Both changes are likely to be welcomed by brands and their authorised retailers coming within selective distribution systems. 

“MFN” clauses: These Most Favoured Nation clauses are used by online intermediaries to prevent suppliers from offering better terms to other online intermediaries. 

The Commission envisages in its proposed changes a distinction between wide and narrow MFNs. 

  • That the use of a wide MFN clause would need individual exemption whilst the rest of the distribution agreement would be exempted automatically. 
  • That a narrow MFN clause concerned only with the supplier’s own channel would not infringe competition law (as long as it otherwise came within the general exemption.) 

Whilst the CMA has proposed a similar approach in respect of narrow MFNs, its position in respect of wide MFNs is the opposite of the Commission. This is because the CMA continues to view wide MFNs as not being capable of being exempted. 

Take home points

  1. Each business will have its own distribution channel for its goods or services. But for some businesses it is likely that some of the constraints which they currently face will change, including:   
    • online sales restrictions;
    • dual pricing;
    • dual distribution;
    • exclusive distribution;
    • selective distribution; and
    • MFN clauses,
  2. Whilst the position so far as the law is concerned is very likely to change next Spring, the overwhelming majority of agreements in place will still reflect the law as it is at present.
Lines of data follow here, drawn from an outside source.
Calculated properties

Ba2UCuO6 (space group I4/m, no. 87)
functional: HSE06
maximum local spin moment: 0.741 μB

CoPd (space group P-6m2), (11-20) surface, 5.3 Å film
functional: HSE12s
maximum local spin moment: 2.629 μB

Ba3Hf2MnO9 (space group P-3m1, no. 164)
functional: AM05
maximum local spin moment: 2.608 μB

NaMgCuF6 (space group P312, no. 149)
functional: r2SCAN
maximum local spin moment: 1.228 μB

zircon GdVO4(100) slab, 10.8-Å-thick slab
functional: HSE06
maximum local spin moment: 6.939 μB

orthorhombic CuGeO3
functional: Hartree-Fock
remark: not the ground state
maximum local spin moment: 0.932 μB

Ba2MnB2O6(100) slab (space group C2/m, no. 12), 12.5-Å-thick slab
functional: HISS
remark: not the ground state
maximum local spin moment: 4.489 μB

MnCuSn2S6 (space group Pm, no. 6)
functional: HSE06
maximum local spin moment: 4.330 μB

SrReF6(001) slab (space group Fm-3m, no. 225), 13.0-Å-thick slab
functional: PBEsol
maximum local spin moment: 1.698 μB

MnBi2GeS6 (space group R3, no. 146)
functional: r2SCAN
remark: not the ground state; doubtful: the moment doesn't fit the electron count, so bands are partly filled on this k-mesh
maximum local spin moment: 3.440 μB

monoclinic MnGeO3(001) slab, 10.3-Å-thick slab
functional: LDA
remark: not the ground state
maximum local spin moment: 4.586 μB

Rb4Au2SbBi (space group Amm2, no. 38), Cd on the Au site, 1 in every 8 substituted
functional: RS-DDH
maximum local spin moment: 0.039 μB

BaRh2F12 (space group P-1, no. 2)
functional: rVV10
maximum local spin moment: 0.988 μB

VOBr2 (space group Immm, no. 71), two-dimensional crystal, 1L
functional: HSE06+D3(BJ)
maximum local spin moment: 0.904 μB

FePd8 (space group I4/mmm, no. 139), neutral Pd-site vacancy (next to 1 Fe and 11 Pd), calculated in a cell of 27 atoms
functional: HSEsol
maximum local spin moment: 3.842 μB

Mg4NiO5(100) slab (space group C2/m, no. 12), 12.8-Å-thick slab
functional: PBEsol
maximum local spin moment: 1.548 μB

DFT results

- the reaction Mo(PhMe)2(g) + 14 HCOOH(g) → Mo(s) + 28 CO(g) + 22 H2(g): CCSD(T) with measured sublimation enthalpies reaction enthalpy at 298 K 19.55 eV
- the reaction Ru(CH3)Cp(CO)2(g) + 14 N2O(g) → Ru(s) + 8 CO2(g) + 4 H2(g) + 14 N2(g): ωB97M-V with measured sublimation enthalpies (remark: this method missed its lab check) reaction enthalpy at 298 K -43.23 eV
- reaction Ir(CH2CHCH2)3(g) → Ir(s) + 2 CH2CCH2(g) + 3/2 C2H2(g) + 2 H2(g): CCSD(T) with measured sublimation enthalpies reaction enthalpy at 298 K 5.16 eV
- reaction Rh(EtCp)(cod)(g) + 9/2 CH3CH(CH3)OH(g) → Rh(s) + 9/2 CH3C(CH3)O(g) + 15/2 C2H4(g), cod: 1,5-cyclooctadiene: ωB97M-V with measured sublimation enthalpies (remark: this method missed its lab check) reaction enthalpy at 298 K 4.84 eV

Simulation summary

When Cl–H bond scission in adsorbed HCl to give adatoms on carbon-precovered Mo(110) (5.3 C atoms/nm²) (slab area 1.12 × 10⁻¹⁴ cm² per cell) is calculated with harmonic transition-state theory on rev-vdW-DF2 (remark: this method missed its lab check on clean surfaces' barriers; the layer has a lower arrangement that the search missed; any barrier to entering the layer is left out; the saddle is mainly another motion than the bond's breaking), the base-10 logarithm of the reaction probability per incident gas molecule at 300 °C, if not blocked by the layer is 0.0. When the reaction Ru(EtCp)(dmpd)* → Ru(dmpd)* + (EtCp)* on Ru(0001) precovered with 3.8 NH per nm² (1.59 nm² cell, dmpd: 2,4-dimethylpentadienyl) is calculated with harmonic transition-state theory on r2SCAN+rVV10//rev-vdW-DF2 (remark: the same calculation in rev-vdW-DF2 missed its lab check on clean surfaces' barriers; any barrier to entering the layer is left out; the saddle is mainly another motion than the bond's breaking; may be too fast, as any rise to the separated fragments isn't counted), the base-10 logarithm of the reaction probability per incident gas molecule at 300 °C, if not blocked by the layer is -3.9. We ran harmonic transition-state theory on RPBE//rev-vdW-DF2 on the reaction Rh(acac)(cod)* → Rh(cod)* + acac* on Rh(111) precovered with 3.8 NH per nm² (1.57 nm² cell, acac: acetylacetonate, cod: 1,5-cyclooctadiene) (remark: any barrier to entering the layer is left out; DFT didn't follow the whole path; may be too fast, as any rise to the separated fragments isn't counted) and found that its base-10 logarithm of the reaction probability per incident gas molecule at 300 °C, if not blocked by the layer is -22.2. We ran harmonic transition-state theory on optB88-vdW//rev-vdW-DF2 on the reaction SiH3OC(CH3)(CHC(CH3)(O))* → acac* + SiH3* on Ir(211) (acac: acetylacetonate) (remark: the same calculation in rev-vdW-DF2 missed its lab check on barriers; the path may rise further; the barrier may be far too high, as the path may not begin at the reactant's lowest pose; it probably has a faster way to split; only an estimate, as no saddle converged; a reactant or product has no intact minimum; further bonds break past the saddle) and found that its log10 of the reaction probability per incident gas molecule at 300 °C is 0.0. When the reaction Cu(iPr-amd)* → Cu(CH3CH(CH2)NC(CH3)NCH(CH3)CH3)* + H* on Al-terminated θ-CuAl2(001) precovered with 21.9 Cu per nm² (1.83 nm² cell, iPr-amd: N,N'-diisopropylacetamidinate) is calculated with harmonic transition-state theory on optB88-vdW//rev-vdW-DF2 (remark: the same calculation in rev-vdW-DF2 missed its lab check on clean surfaces' barriers; the surface itself rearranges; counts from the reactant's rearranged layer; the top may be too high, as its layer is in a higher form than the reactant's; the layer is metastable; may be too fast, as any rise to the separated fragments isn't counted), the log10 of the reaction probability per incident gas molecule at 300 °C is 0.0.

Depending on the terms of those agreements, it may be that many businesses will have to either terminate or agree variations of their existing agreements before they can put in place agreements which take advantage of the changes proposed by the Commission and the CMA. 
  3. Whilst it is likely that many of the changes proposed by the Commission and the CMA will end up being the same, is also likely that there will be some differences; and in some instances, a change implemented by one regulator will not be implemented by the other.

It is therefore essential that businesses trading across the EU and the UK take care as to how their distribution channels work and stay up to date with both UK and EU laws as they develop.